The reader supports his question:
I’ve been thinking for a while – the areas of contention seem to mostly revolve around global warming, abortion, (when is the fetus “alive”) evolution, etc, and it seems to me now that more and more individuals adopt a view on science that is driven by ideological groupings (scientism amongst progressives, denialism amongst conservatives) and less and less by facts, (and, eek, math – when it applies).
Humans are pattern-seeking animals. If we cannot find a pattern we will make one up. Yes, theologies are by definition absolutisms, albeit their extraordinary claims have lacked the extraordinary proof needed to remain sustainable. Science, in the words of Feynman, is the study of nature, a probability theory of relativity craving the discovery of new higher normalizations of hierarchical truth to disprove and improve itself.
So, false claims (as all manmade theologies make) frozen in time making money off greater-fools ought not to be confused with a proxy of truth enhanced by the expanding fractal of discovery aiming to serve all.

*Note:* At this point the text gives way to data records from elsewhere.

O -6.842 0.895 7.078

A periodic cell (Hf12O48WZr11, charge -2), relaxed in HSE06:
72
Lattice="-6.0065 5.1987 -5.2178 -6.0416 -5.2094 -5.2139 -3.3502 0.0228 10.493" pbc="T T T"
O -8.617 -0.879 -7.008
W -10.467 0.196 -6.803
Hf -7.409 -2.369 -6.308
Hf -7.415 2.792 -6.284
O -9.097 1.736 -6.02
O -10.817 -1.334 -5.223
O -6.26 -3.947 -5.15
O -6.253 1.249 -5.101
O -11.441 1.296 -5.055
O -8.073 -1.771 -4.382
O -8.089 3.463 -4.421
Hf -9.776 2.343 -4.157
Hf -9.827 -2.826 -4.095
Zr -12.016 -0.216 -3.685
Zr -6.912 -0.237 -3.672
Zr -6.815 4.983 -3.627
O -8.612 0.86 -3.37
O -10.458 -1.354 -2.657
O -5.31 -1.333 -2.725
O -5.252 3.745 -2.698
O -6.034 -3.775 -2.601
O -5.81 1.318 -2.476
O -10.918 1.323 -2.447
O -12.795 -0.894 -1.787
O -7.633 -0.894 -1.776
O -2.514 -0.863 -1.824
O -7.709 4.254 -1.846
Zr -14.515 0.222 -1.478
Zr -9.328 0.227 -1.458
Zr -4.243 0.221 -1.506
Hf -6.428 -2.43 -1.072
Hf -6.366 2.918 -1.049
O -8.197 -3.496 -0.765
O -8.151 1.734 -0.754
O -3.05 1.718 -0.796
O -10.039 -1.257 -0.061
O -4.899 -1.269 -0.106
O -5.361 1.259 0.143
O -10.498 1.283 0.175
O -12.366 -1.71 0.834
O -7.243 -1.701 0.822
O -7.211 3.536 0.807
Hf -8.945 -2.812 1.115
Hf -8.912 2.399 1.106
Zr -6.027 -0.232 1.531
Zr -11.226 -0.198 1.623
O -2.633 0.828 1.801
O -7.747 -4.296 1.856
O -12.965 0.883 1.886
O -7.736 0.906 1.854
O -4.488 -1.364 2.498
O -9.625 -1.325 2.543
O -9.567 3.878 2.514
O -10.075 -3.833 2.759
O -10.057 1.362 2.776
O -4.935 1.35 2.756
O -6.787 -0.893 3.438
Zr -8.485 0.24 3.739
Zr -3.331 0.214 3.684
Hf -5.581 -2.386 4.157
Hf -5.556 2.84 4.173
O -7.282 -3.49 4.472
O -7.273 1.716 4.459
O -9.144 -1.25 5.146
O -4.021 -1.264 5.118
O -9.104 3.943 5.157
O -4.475 1.282 5.371
O -6.332 -1.713 6.054
Hf -8.077 -2.797 6.346
Hf -8.046 2.382 6.35
Zr -5.139 -0.208 6.772
O -6.843 0.897 7.075

A periodic cell (Hf12O48WZr11, charge +2), relaxed in DD-RSH-CAM:
72
Lattice="-6.0065 5.1987 -5.2178 -6.0416 -5.2094 -5.2139 -3.3502 0.0228 10.493" pbc="T T T"
O -8.745 -0.838 -6.987
W -10.25 0.253 -6.713
Hf -7.369 -2.416 -6.273
O -9.13 1.56 -6.063
O -10.871 -1.121 -5.479
O -11.31 1.244 -5.12
O -6.251 1.271 -5.104
O -6.273 -3.914 -5.047
O -8.129 3.458 -4.486
O -8.122 -1.697 -4.441
Hf -9.79 -2.84 -4.088
Hf -9.838 2.41 -4.07
Zr -12.073 -0.201 -3.654
Zr -6.934 -0.21 -3.693
O -8.624 0.92 -3.384
O -10.503 -1.341 -2.753
O -5.391 -1.373 -2.719
O -5.283 3.93 -2.725
O -10.938 1.361 -2.461
O -5.784 1.361 -2.485
O -5.707 -3.944 -2.348
O -7.664 4.265 -1.865
O -12.8 -0.9 -1.796
O -7.685 -0.895 -1.817
O -2.554 -0.949 -1.837
Zr -14.478 0.234 -1.453
Zr -9.361 0.231 -1.498
Zr -4.221 0.22 -1.509
Hf -6.458 2.818 -1.095
Hf -6.503 -2.354 -1.039
O -8.157 1.717 -0.758
O -3.019 1.7 -0.762
O -8.163 -3.514 -0.719
O -10.047 -1.26 -0.098
O -4.92 -1.265 -0.096
O -5.331 1.322 0.15
O -10.481 1.277 0.172
O -12.357 -1.683 0.839
O -7.241 -1.687 0.809
O -7.156 3.511 0.775
Hf -8.953 -2.806 1.137
Hf -8.899 2.403 1.11
Zr -0.922 -0.262 1.506
Zr -11.165 -0.194 1.537
Zr -6.039 -0.192 1.557
O -7.73 -4.268 1.896
O -7.731 0.922 1.882
O -2.555 0.925 1.867
O -12.935 0.856 1.986
O -4.469 -1.331 2.515
O -9.569 3.863 2.539
O -9.721 -1.328 2.556
O -10.042 -3.858 2.814
O -10.065 1.346 2.777
O -4.882 1.34 2.779
O -6.798 -0.903 3.421
Zr -3.33 0.226 3.746
Zr -8.47 0.243 3.757
Hf -5.59 -2.369 4.177
Hf -10.652 2.839 4.156
Hf -5.564 2.824 4.163
O -7.269 -3.515 4.544
O -7.271 1.719 4.502
O -4.02 -1.261 5.136
O -9.151 3.946 5.145
O -9.145 -1.263 5.15
O -4.451 1.287 5.398
O -6.337 -1.706 6.056
Hf -8.045 -2.766 6.36
Hf -8.004 2.405 6.363
Zr -5.136 -0.206 6.79
O -6.827 0.912 7.116

A periodic cell (Hf12O48WZr11, charge +1, net moment 1 μB), relaxed in DD-RSH-CAM:
72
Lattice="-6.0065 5.1987 -5.2178 -6.0416 -5.2094 -5.2139 -3.3502 0.0228 10.493" pbc="T T T"
O -8.703 -0.913 -7.015
W -10.24 0.255 -6.737
Hf -7.385 -2.403 -6.29
Hf -7.33 2.807 -6.323
O -9.118 1.62 -6.02
O -10.856 -1.222 -5.397
O -6.259 -3.927 -5.064
O -11.329 1.232 -5.126
O -6.245 1.266 -5.093
O -8.119 3.471 -4.464
O -8.113 -1.707 -4.435
Hf -9.81 -2.822 -4.106
Hf -9.823 2.389 -4.095
Zr -12.05 -0.217 -3.67
Zr -6.929 -0.218 -3.694
O -8.613 0.912 -3.369
O -5.379 -1.36 -2.727
O -10.494 -1.341 -2.725
O -5.299 3.914 -2.715
O -10.927 1.352 -2.463
O -5.777 1.361 -2.477
O -5.738 -3.912 -2.415
O -12.802 -0.91 -1.803
O -7.674 -0.901 -1.814
O -2.552 -0.946 -1.843
O -7.659 4.276 -1.847
Zr -14.479 0.225 -1.461
Zr -9.35 0.23 -1.487
Zr -4.221 0.218 -1.505
Hf -6.487 -2.377 -1.055
Hf -6.434 2.835 -1.08
O -3.01 1.672 -0.752
O -8.168 -3.511 -0.728
O -8.15 1.712 -0.748
O -10.043 -1.265 -0.09
O -4.918 -1.274 -0.106

Relaxed point defects in GeN2 (Pa-3)

Each is one defect in a periodic cell, named by the atoms that it adds and removes. Nearby atoms may have rearranged, and its site needn't be the most stable one. Unless it was free, the lattice is the bulk crystal's, which may come from another functional.

One N vacancy (Ge36N71, charge -2, atomic moments summing to 0.8 μB), loosely relaxed in r2SCAN:
107
Lattice="0 -4.6783 -9.3565 -9.3565 0 4.6783 -4.6783 9.3565 0" pbc="T T T"
N -4.315 4.211 -7.46
N -2.766 -2.754 -7.435
N -4.26 -0.424 -7.43
Ge -4.695 -2.342 -6.995
Ge -7.018 -0.024 -6.992
Ge -2.331 -0.009 -7.013
Ge -4.68 2.336 -7.019
Ge -7.019 4.68 -7.018
N -5.093 -4.258 -6.596
N -6.618 -1.933 -6.558
N -1.903 -1.925 -6.608
N -5.097 0.416 -6.593
N -6.607 2.741 -6.586
N -5.121 5.055 -6.607
N -7.441 -4.311 -5.135
N -9.003 -1.928 -5.136
N -4.278 -1.927 -5.081
N -7.434 0.408 -5.083
N -2.764 0.418 -5.101
N -8.933 2.755 -5.095
N -4.261 2.755 -5.101
N -7.44 5.095 -5.096
Ge -2.335 -2.341 -4.685
Ge -9.357 -0.004 -4.67
Ge -4.687 -0.01 -4.666
Ge -11.698 2.331 -4.69
Ge -7.019 2.333 -4.664
Ge -9.365 4.681 -4.677
Ge -4.669 4.684 -4.701
Ge -7.097 -2.389 -4.539
N -9.845 -2.771 -4.34
N -11.284 -0.42 -4.259
N -1.92 -0.418 -4.264
N -9.775 1.917 -4.26
N -5.097 1.921 -4.26
N -11.266 4.198 -4.345
N -6.592 4.259 -4.261
N -5.094 6.603 -4.275
N -5.105 -2.766 -4.228
N -6.601 -0.417 -4.24
N -8.93 -0.38 -2.763
N -4.245 -0.394 -2.751
N -12.111 1.916 -2.763
N -2.762 1.927 -2.779
N -4.261 4.258 -2.764
N -7.44 6.604 -2.759
N -7.43 1.916 -2.746
N -8.922 4.264 -2.748
Ge -9.259 -2.358 -2.416
Ge -11.7 4.768 -2.4
Ge -4.671 7.014 -2.356
Ge -4.738 -2.316 -2.301
Ge -6.989 -0.061 -2.305
Ge -2.341 -0.002 -2.345
Ge -9.359 2.35 -2.337
Ge -4.677 2.344 -2.345
Ge -7.015 4.687 -2.343
N -9.777 0.436 -1.921
N -5.064 0.465 -1.915
N -11.28 2.778 -1.935
N -6.595 2.764 -1.916
N -1.933 2.766 -1.94
N -9.722 5.102 -1.888
N -5.095 5.095 -1.924
N -6.593 7.434 -1.925
N -6.487 -1.812 -1.804
N -8.93 -1.916 -0.423
N -7.432 0.438 -0.392
N -2.766 0.414 -0.424
N -8.933 2.761 -0.413
N -4.26 2.766 -0.414
N -12.12 5.113 -0.406
N -7.424 5.094 -0.41
N -2.763 5.095 -0.424
N -8.895 7.436 -0.382
N -4.268 7.42 -0.431
Ge -11.672 7.04 -0.065
Ge -9.353 -0.008 -0.011
Ge -4.68 -0.003 -0.002
Ge -7.015 2.34 0.006
Ge -2.355 2.336 -0.007
Ge -11.696 2.352 -0.025
Ge -9.351 4.682 0.001
Ge -4.681 4.675 0.002
Ge -7.014 7.013 0.005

However, as in any “line of business”, quite a few “scientists” make false claims too, relegating them to the catacombs of religion and soiling the reputation of science. Not all science is created equal. It behooves us to keep holding scientists to evidentiary account too before we accept their claims.
The reader continues:
If that’s true (and I concede that it may not be) – that our society is breaking up into factions who are each in a struggle to control the available resources, why would anybody have the incentive to accept truths which they do not perceive will benefit them in the short run?
Truth is not absolute. Rather, truth is a theory of hierarchical relativity, like all things in nature. Yes, people have a tendency to be selfish and focus on the short run, for the sake of survival, and deploy many variants of make-believe to cunningly dominate others.